TASK PROMPT:
Check every line of the data below for the word "other". Copy the ones that have it.

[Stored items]
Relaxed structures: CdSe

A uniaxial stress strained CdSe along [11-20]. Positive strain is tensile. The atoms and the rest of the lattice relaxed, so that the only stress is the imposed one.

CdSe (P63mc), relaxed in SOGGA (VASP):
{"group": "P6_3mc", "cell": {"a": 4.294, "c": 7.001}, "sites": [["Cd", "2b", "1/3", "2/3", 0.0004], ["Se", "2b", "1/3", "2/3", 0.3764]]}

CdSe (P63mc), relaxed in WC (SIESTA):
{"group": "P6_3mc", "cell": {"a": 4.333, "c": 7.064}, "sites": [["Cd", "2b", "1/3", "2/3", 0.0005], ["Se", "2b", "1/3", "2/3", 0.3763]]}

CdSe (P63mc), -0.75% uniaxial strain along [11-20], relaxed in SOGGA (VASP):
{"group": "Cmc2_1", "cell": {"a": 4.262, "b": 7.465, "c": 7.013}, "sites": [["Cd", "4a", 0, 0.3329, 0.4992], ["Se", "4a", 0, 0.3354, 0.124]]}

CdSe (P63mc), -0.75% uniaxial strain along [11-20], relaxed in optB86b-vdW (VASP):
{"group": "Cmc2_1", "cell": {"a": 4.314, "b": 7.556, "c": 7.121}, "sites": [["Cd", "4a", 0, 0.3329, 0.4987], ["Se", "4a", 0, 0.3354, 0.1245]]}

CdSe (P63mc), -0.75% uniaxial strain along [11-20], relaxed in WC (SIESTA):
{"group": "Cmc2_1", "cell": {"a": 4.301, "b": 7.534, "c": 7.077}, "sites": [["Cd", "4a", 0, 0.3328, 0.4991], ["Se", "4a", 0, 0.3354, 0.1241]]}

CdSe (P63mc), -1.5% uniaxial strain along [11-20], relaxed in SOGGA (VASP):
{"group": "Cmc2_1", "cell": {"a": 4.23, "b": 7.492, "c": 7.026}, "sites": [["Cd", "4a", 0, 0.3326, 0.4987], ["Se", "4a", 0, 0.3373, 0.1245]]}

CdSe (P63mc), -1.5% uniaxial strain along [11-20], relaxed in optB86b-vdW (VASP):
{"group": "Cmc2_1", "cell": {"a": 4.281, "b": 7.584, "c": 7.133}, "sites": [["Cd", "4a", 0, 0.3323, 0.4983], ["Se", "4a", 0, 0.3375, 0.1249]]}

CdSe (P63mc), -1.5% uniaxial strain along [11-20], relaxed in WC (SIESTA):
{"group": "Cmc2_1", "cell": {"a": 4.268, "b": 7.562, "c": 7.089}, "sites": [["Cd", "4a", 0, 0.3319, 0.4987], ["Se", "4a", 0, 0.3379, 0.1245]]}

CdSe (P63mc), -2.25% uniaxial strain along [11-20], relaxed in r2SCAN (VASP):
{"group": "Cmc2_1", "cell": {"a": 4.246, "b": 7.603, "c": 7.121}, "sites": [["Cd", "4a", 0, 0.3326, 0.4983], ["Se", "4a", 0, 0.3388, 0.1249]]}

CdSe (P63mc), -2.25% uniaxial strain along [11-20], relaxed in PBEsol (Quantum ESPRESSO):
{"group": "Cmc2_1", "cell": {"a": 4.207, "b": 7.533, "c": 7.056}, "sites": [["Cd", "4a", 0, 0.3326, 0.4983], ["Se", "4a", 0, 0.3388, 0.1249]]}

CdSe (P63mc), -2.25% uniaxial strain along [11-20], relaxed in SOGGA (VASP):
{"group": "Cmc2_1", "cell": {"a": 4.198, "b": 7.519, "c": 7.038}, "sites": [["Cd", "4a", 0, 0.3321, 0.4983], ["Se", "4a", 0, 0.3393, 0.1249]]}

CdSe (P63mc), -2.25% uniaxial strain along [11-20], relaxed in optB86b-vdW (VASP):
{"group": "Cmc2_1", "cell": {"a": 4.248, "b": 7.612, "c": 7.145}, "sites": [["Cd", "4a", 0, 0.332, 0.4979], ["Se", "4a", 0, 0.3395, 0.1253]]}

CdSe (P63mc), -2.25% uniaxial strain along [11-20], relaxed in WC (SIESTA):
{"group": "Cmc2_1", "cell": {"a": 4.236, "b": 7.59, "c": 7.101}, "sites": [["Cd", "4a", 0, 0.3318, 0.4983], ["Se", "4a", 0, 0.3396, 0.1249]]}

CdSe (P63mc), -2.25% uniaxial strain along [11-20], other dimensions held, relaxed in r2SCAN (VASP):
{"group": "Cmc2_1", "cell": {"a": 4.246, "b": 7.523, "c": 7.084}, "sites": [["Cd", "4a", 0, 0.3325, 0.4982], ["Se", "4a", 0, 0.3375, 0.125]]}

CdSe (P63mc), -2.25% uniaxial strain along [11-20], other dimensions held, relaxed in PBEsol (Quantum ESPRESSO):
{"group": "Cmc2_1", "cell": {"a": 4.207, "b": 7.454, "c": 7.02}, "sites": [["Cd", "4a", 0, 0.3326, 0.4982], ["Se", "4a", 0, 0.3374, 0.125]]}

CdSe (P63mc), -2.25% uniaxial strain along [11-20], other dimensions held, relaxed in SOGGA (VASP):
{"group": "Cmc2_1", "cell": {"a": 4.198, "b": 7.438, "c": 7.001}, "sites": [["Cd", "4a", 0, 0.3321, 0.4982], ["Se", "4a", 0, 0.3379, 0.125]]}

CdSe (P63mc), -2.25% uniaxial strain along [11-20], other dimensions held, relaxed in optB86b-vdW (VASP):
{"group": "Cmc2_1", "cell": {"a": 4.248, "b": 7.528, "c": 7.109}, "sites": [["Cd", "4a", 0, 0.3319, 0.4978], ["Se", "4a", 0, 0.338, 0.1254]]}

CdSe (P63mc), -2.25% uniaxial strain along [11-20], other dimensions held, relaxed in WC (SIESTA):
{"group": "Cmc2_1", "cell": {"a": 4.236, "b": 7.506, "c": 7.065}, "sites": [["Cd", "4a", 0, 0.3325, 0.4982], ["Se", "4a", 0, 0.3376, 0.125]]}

EXPECTED OUTPUT:
CdSe (P63mc), -2.25% uniaxial strain along [11-20], other dimensions held, relaxed in r2SCAN (VASP):
CdSe (P63mc), -2.25% uniaxial strain along [11-20], other dimensions held, relaxed in PBEsol (Quantum ESPRESSO):
CdSe (P63mc), -2.25% uniaxial strain along [11-20], other dimensions held, relaxed in SOGGA (VASP):
CdSe (P63mc), -2.25% uniaxial strain along [11-20], other dimensions held, relaxed in optB86b-vdW (VASP):
CdSe (P63mc), -2.25% uniaxial strain along [11-20], other dimensions held, relaxed in WC (SIESTA):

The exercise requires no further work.